■ **EXERCISE OBJECTIVE**
Up to and including the line that contains "Immm & r2SCAN", reproduce every line exactly, beginning with the first line below.
╭─ SOURCE MATERIAL
DFT results

compound & space group & functional & result & lab value \\
\hline
MoO2F2 & R32 & r2SCAN & crystal density 3.25 g/cc; formation energy ΔE$_{cp}$ relative to the most competing phases 31 meV per atom; cohesive energy per atom 5.01 eV atom⁻¹ & MoO2F2 (phase not stated): density = 3.49 g/cm³ (298 K) \\
HfTa$_{11}$C$_{6}$ & P-3m1 & r2SCAN & crystal density 14.83 g/cc; formation energy ΔE$_{cp}$ relative to the most competing phases 32 meV per atom; cohesive energy per atom 8.43 eV atom⁻¹; DOS at the Fermi level 0.27 per eV per atom & - \\
Cu$_{6}$Zn$_{2}$Al & Immm & r2SCAN & crystal density 8.18 g/cc; formation energy ΔE$_{cp}$ relative to the most competing phases 18 meV per atom; cohesive energy per atom 3.44 eV atom⁻¹; DOS at the Fermi level 0.27 per eV per atom & - \\
Sc$_{3}$Zr$_{3}$TaN$_{8}$ & P2/m & r2SCAN & crystal density 6.36 g/cc; formation energy ΔE$_{cp}$ relative to the most competing phases 54 meV per atom; cohesive energy per atom 6.90 eV atom⁻¹; DOS at the Fermi level 0.19 per eV per atom & - \\
MoAlP & Fdd2 & r2SCAN & crystal density 6.22 g/cc; formation energy ΔE$_{cp}$ relative to the most competing phases 194 meV per atom; cohesive energy per atom 4.61 eV atom⁻¹; DOS at the Fermi level 0.23 per eV per atom & - \\
Ti$_{4}$TaN$_{3}$ & R-3m & r2SCAN & crystal density 7.41 g/cc; formation energy ΔE$_{cp}$ relative to the most competing phases 34 meV per atom; cohesive energy per atom 6.65 eV atom⁻¹; DOS at the Fermi level 0.40 per eV per atom & - \\
LiBe$_{2}$AlS$_{4}$ & I-4 & r2SCAN & crystal density 2.24 g/cc; formation energy ΔE$_{cp}$ relative to the most competing phases 44 meV per atom; cohesive energy per atom 4.38 eV atom⁻¹ & - \\
CrIr$_{2}$V$_{3}$O$_{12}$ & Imm2 & r²SCAN+U & crystal density 5.97 g/cc; formation energy ΔE$_{cp}$ relative to the most competing phases 48 meV per atom & - \\
BaZn5 & P6/mmm & r2SCAN & crystal density 6.52 g/cc; formation energy ΔE$_{cp}$ relative to the most competing phases 80 meV per atom; cohesive energy per atom 1.74 eV atom⁻¹; DOS at the Fermi level 0.41 per eV per atom & - \\
SrAlSn & P-3m1 & r2SCAN & crystal density 4.39 g/cc; formation energy ΔE$_{cp}$ relative to the most competing phases 41 meV per atom; cohesive energy per atom 3.37 eV atom⁻¹; DOS at the Fermi level 0.36 per eV per atom & - \\
indium(III) selenide & P6$_{3}$mc & r2SCAN & crystal density 5.82 g/cc; formation energy ΔE$_{cp}$ relative to the most competing phases 34 meV per atom; cohesive energy per atom 3.13 eV atom⁻¹ & In2Se3 (phase not stated): cohesive energy = 3.05 eV per atom (heats of formation); In2Se3 (α): density = 5.77 g/cm³ (X-ray density) \\
Sc$_{2}$BiSe & P6$_{3}$/mmc & r2SCAN & crystal density 6.65 g/cc; formation energy ΔE$_{cp}$ relative to the most competing phases 28 meV per atom; cohesive energy per atom 4.53 eV atom⁻¹; DOS at the Fermi level 0.64 per eV per atom & - \\
Mg$_{5}$Hf$_{9}$N$_{14}$ & C2/m & r2SCAN & crystal density 10.15 g/cc; formation energy ΔE$_{cp}$ relative to the most competing phases 26 meV per atom; cohesive energy per atom 6.48 eV atom⁻¹; DOS at the Fermi level 0.17 per eV per atom & - \\
WRe$_{2}$ & P6$_{3}$/mmc & optB86b-vdW & crystal density 20.18 g/cc; formation energy ΔE$_{cp}$ relative to the most competing phases 168 meV per atom; DOS at the Fermi level 0.98 per eV per atom & - \\
InGa3N4 & P-43m & r2SCAN & crystal density 6.39 g/cc; formation energy ΔE$_{cp}$ relative to the most competing phases 55 meV per atom; cohesive energy per atom 4.22 eV atom⁻¹ & - \\
layered perovskite Sr$_{2}$MoO$_{4}$ & I4/mmm & r2SCAN & crystal density 5.61 g/cc; formation energy ΔE$_{cp}$ relative to the most competing phases -7 meV per atom; cohesive energy per atom 5.68 eV atom⁻¹; DOS at the Fermi level 0.14 per eV per atom & - \\
ordered Sn$_{0.75}$Ge$_{0.25}$ & P-4 & r2SCAN & crystal density 5.39 g/cc; formation energy ΔE$_{cp}$ relative to the most competing phases 47 meV per atom & - \\
AlIr$_{5}$V$_{6}$O$_{24}$ & C2/m & r²SCAN+U & crystal density 6.42 g/cc; formation energy ΔE$_{cp}$ relative to the most competing phases 60 meV per atom & - \\
Mg$_{6}$ZnBe$_{5}$Si$_{6}$O$_{24}$ & P1 & r2SCAN & crystal density 2.97 g/cc; formation energy ΔE$_{cp}$ relative to the most competing phases 39 meV per atom; cohesive energy per atom 5.95 eV atom⁻¹ & - \\
Bi$_{2}$Sn$_{2}$Te$_{3}$ & R-3m & r²SCAN+rVV10 & crystal density 7.57 g/cc; formation energy ΔE$_{cp}$ relative to the most competing phases 54 meV per atom; cohesive energy per atom 2.97 eV atom⁻¹; DOS at the Fermi level 0.64 per eV per atom & - \\
ReBe3 & Pm-3m & PBEsol & crystal density 9.31 g/cc; formation energy ΔE$_{cp}$ relative to the most competing phases 144 meV per atom; DOS at the Fermi level 0.38 per eV per atom & - \\
Re$_{3}$B & Cmcm & r2SCAN & crystal density 19.20 g/cc; formation energy ΔE$_{cp}$ relative to the most competing phases -25 meV per atom; cohesive energy per atom 7.43 eV atom⁻¹; DOS at the Fermi level 0.54 per eV per atom & density = 19.4 g/cm³ \\
Hf2Nb5Co & P4/mmm & r2SCAN & crystal density 10.18 g/cc; formation energy ΔE$_{cp}$ relative to the most competing phases 32 meV per atom; cohesive energy per atom 6.27 eV atom⁻¹; DOS at the Fermi level 1.17 per eV per atom & - \\
Ge$_{11}$S$_{14}$ & Amm2 & r²SCAN+D4 & crystal density 3.32 g/cc; formation energy ΔE$_{cp}$ relative to the most competing phases 31 meV per atom & - \\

Computed values

Within HSE06 hybrid DFT, interstitial Ti in diamond cubic Si (space group Fd-3m) (charge +1, spin 3/2, about Td symmetry, nucleus: Si with 4 Si at 2.35 to 2.36 Å, 4.53 Å from the atom with the most spin, mean of 12 alike) (remark: the isotropic part lacks core polarization) is found to have a ²⁹Si Fermi contact term of -2.02 MHz and a b(²⁹Si) (A∥ = a + 2b) of -0.13 MHz.
Ruthenium diffusing interstitially in wurtzite AlN (path: the lowest for long-range travel within one plane, charge +2) was studied in DFT (PBEsol) (remark: a rival form or path lies close; not checked against measurements), where its lowest principal component of the activation elastic dipole tensor, transition state minus the orientation average of the ground state (positive if the crystal expands) equals -2.5 eV, its middle principal value of the elastic dipole difference between the transition state and the orientational average of the ground state, positive for expansion equals 7.0 eV and its ΔP$_{max}$, largest principal elastic dipole of the transition state after subtracting the orientation-averaged ground-state dipole (positive for dilatation of the crystal) equals 17.9 eV.
polar orthorhombic (Pca21) HfO2 with La on 6.25% of the cation sites and Ta on 6.25% of the cation sites ((001) film at -2% biaxial strain, one quasi-random Hf28La2Ta2O64 cell) was studied in r2SCAN+rVV10, where its mean La charge state from Bader partitioning, positive for electron loss equals 2.14 e, its mean Hf charge state from Bader partitioning, positive for electron loss equals 2.72 e, its mean Ta charge state from Bader partitioning, positive for electron loss equals 3.04 e and its mean O charge state from Bader partitioning, positive for electron loss equals -1.35 e.
Within DFT (PBEsol), O-doped wurtzite Al$_{0.75}$Sc$_{0.25}$N with O on 6.25% of anion sites and charge-compensating vacancies on 2.08% of cation sites ((0001) film, equibiaxial strain +2%, one SQS realization, cell contents Al$_{35}$Sc$_{12}$N$_{45}$O$_3$) (remark: not checked against measurements) is found to have a static dielectric tensor component ε$_{11}$ = ε$_{22}$ at constant strain (3 ∥ c) of 9.70 and a static dielectric constant along c at fixed strain of 13.50.
S on O's site in InGaZnO4 (space group P2/m) (Ga and Zn ordered in rows, charge +3, spin 1/2, on the O site with 3 In and 1 Zn at a mean 2.12 Å, about C1 symmetry) was studied in r2SCAN on HSE06 geometries (remark: this charge is never the stable one), where its summed spin population Σρ(Ga) equals 0.00 electrons, its summed spin population Σρ(In) equals 0.01 electrons, its summed spin population Σρ(O) equals 0.48 electrons, its summed spin population Σρ(S) equals 0.47 electrons and its summed spin population Σρ(Zn) equals 0.04 electrons.
Within scalar-relativistic r2SCAN, the isolated neutral Ar–Cs diatomic system (lowest electronic state located, positive if the negative end points away from Cs) is found to have a dipole moment at a separation of 0.6 Å of -2.49 D, a dipole moment at a separation of 0.7 Å of -0.27 D, a dipole moment at a separation of 0.8 Å of 1.08 D, a dipole moment at a separation of 0.9 Å of 0.02 D, a dipole moment at a separation of 1 Å of -0.10 D and a dipole moment at a separation of 1.1 Å of 0.88 D.
Within r2SCAN meta-GGA, an O atom (bonded to 1 In, 1 Ga and 1 Zn at 1.80 to 2.09 Å) (the higher in coupling of 2 such) in amorphous InGaZnO_x (In/Ga/Zn molar ratio 2/2/1) (defect-free, melt-quenched sample 4) (remark: such values missed their lab check; a learned potential made the glass) is found to have a ¹⁷O quadrupole coupling C_Q (eQV_zz/h) of 4.83 MHz and a quadrupole asymmetry parameter η of 0.77.
Within HISS, an O vacancy with added N near the interface of amorphous HfO2 on amorphous In3GaZn2O8 (0.5 Å into the amorphous In3GaZn2O8 from interface 2) (remark: one site in one model; shallow levels aren't counted; includes a wider rearrangement of the stack) is found to have a lowest-formation-energy charge state with the Fermi level at the valence band edge of amorphous In$_3$GaZn$_2$O$_8$ of 3 e and a q at E$_F$ = E$_{CBM}$ of amorphous In$_3$GaZn$_2$O$_8$ of -1 e.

LaCo2SnSb (P4/nmm) by r2SCAN meta-GGA => shear modulus 43.5 GPa, Young modulus 114 GPa, Poisson's ratio 0.31, ρ_calc 8.26 g/cm^3, bulk modulus 103 GPa, elastic anisotropy index Aᵁ 0.15
BaMg₃Ge₂ (C2/m) by r2SCAN meta-GGA => shear modulus 32.6 GPa, Young modulus 78.8 GPa, Poisson's ratio 0.21, ρ_calc 4.01 g/cm^3, bulk modulus 44.7 GPa, elastic anisotropy index Aᵁ 0.22
Mg₃Ga₄Al₄ (Immm) by r2SCAN meta-GGA => shear modulus 11.9 GPa, Young modulus 33.7 GPa, Poisson's ratio 0.41, ρ_calc 3.74 g/cm^3, bulk modulus 63.4 GPa, elastic anisotropy index Aᵁ 2.4
Ca₂MgAu₂In₃ (Cm) by r2SCAN meta-GGA => shear modulus 32.2 GPa, Young modulus 82.1 GPa, Poisson's ratio 0.28, ρ_calc 7.43 g/cm^3, bulk modulus 60.6 GPa, elastic anisotropy index Aᵁ 0.41
ScMg₅Pt₆ (Cmmm) by r2SCAN meta-GGA => shear modulus 65.8 GPa, Young modulus 171 GPa, Poisson's ratio 0.30, ρ_calc 11.7 g/cm^3, bulk modulus 139 GPa, elastic anisotropy index Aᵁ 0.54
AgCdCr₄Se₈ (F4̄3m) by r2SCAN meta-GGA => shear modulus 18.3 GPa, Young modulus 50.6 GPa, Poisson's ratio 0.38, ρ_calc 5.67 g/cm^3, bulk modulus 71.6 GPa, elastic anisotropy index Aᵁ 0.13
EuAg4Sb2 (R-3m) by r2SCAN meta-GGA => shear modulus 15.9 GPa, Young modulus 43.8 GPa, Poisson's ratio 0.38, ρ_calc 8.62 g/cm^3, bulk modulus 58.0 GPa, elastic anisotropy index Aᵁ 14
Sm₂O₂Se (P3̄m1) by r2SCAN meta-GGA => shear modulus 61.9 GPa, Young modulus 157 GPa, Poisson's ratio 0.27, ρ_calc 7.34 g/cm^3, bulk modulus 114 GPa, elastic anisotropy index Aᵁ 0.10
╰─
■ **RESPONSE AREA**
DFT results

compound & space group & functional & result & lab value \\
\hline
MoO2F2 & R32 & r2SCAN & crystal density 3.25 g/cc; formation energy ΔE$_{cp}$ relative to the most competing phases 31 meV per atom; cohesive energy per atom 5.01 eV atom⁻¹ & MoO2F2 (phase not stated): density = 3.49 g/cm³ (298 K) \\
HfTa$_{11}$C$_{6}$ & P-3m1 & r2SCAN & crystal density 14.83 g/cc; formation energy ΔE$_{cp}$ relative to the most competing phases 32 meV per atom; cohesive energy per atom 8.43 eV atom⁻¹; DOS at the Fermi level 0.27 per eV per atom & - \\
Cu$_{6}$Zn$_{2}$Al & Immm & r2SCAN & crystal density 8.18 g/cc; formation energy ΔE$_{cp}$ relative to the most competing phases 18 meV per atom; cohesive energy per atom 3.44 eV atom⁻¹; DOS at the Fermi level 0.27 per eV per atom & - \\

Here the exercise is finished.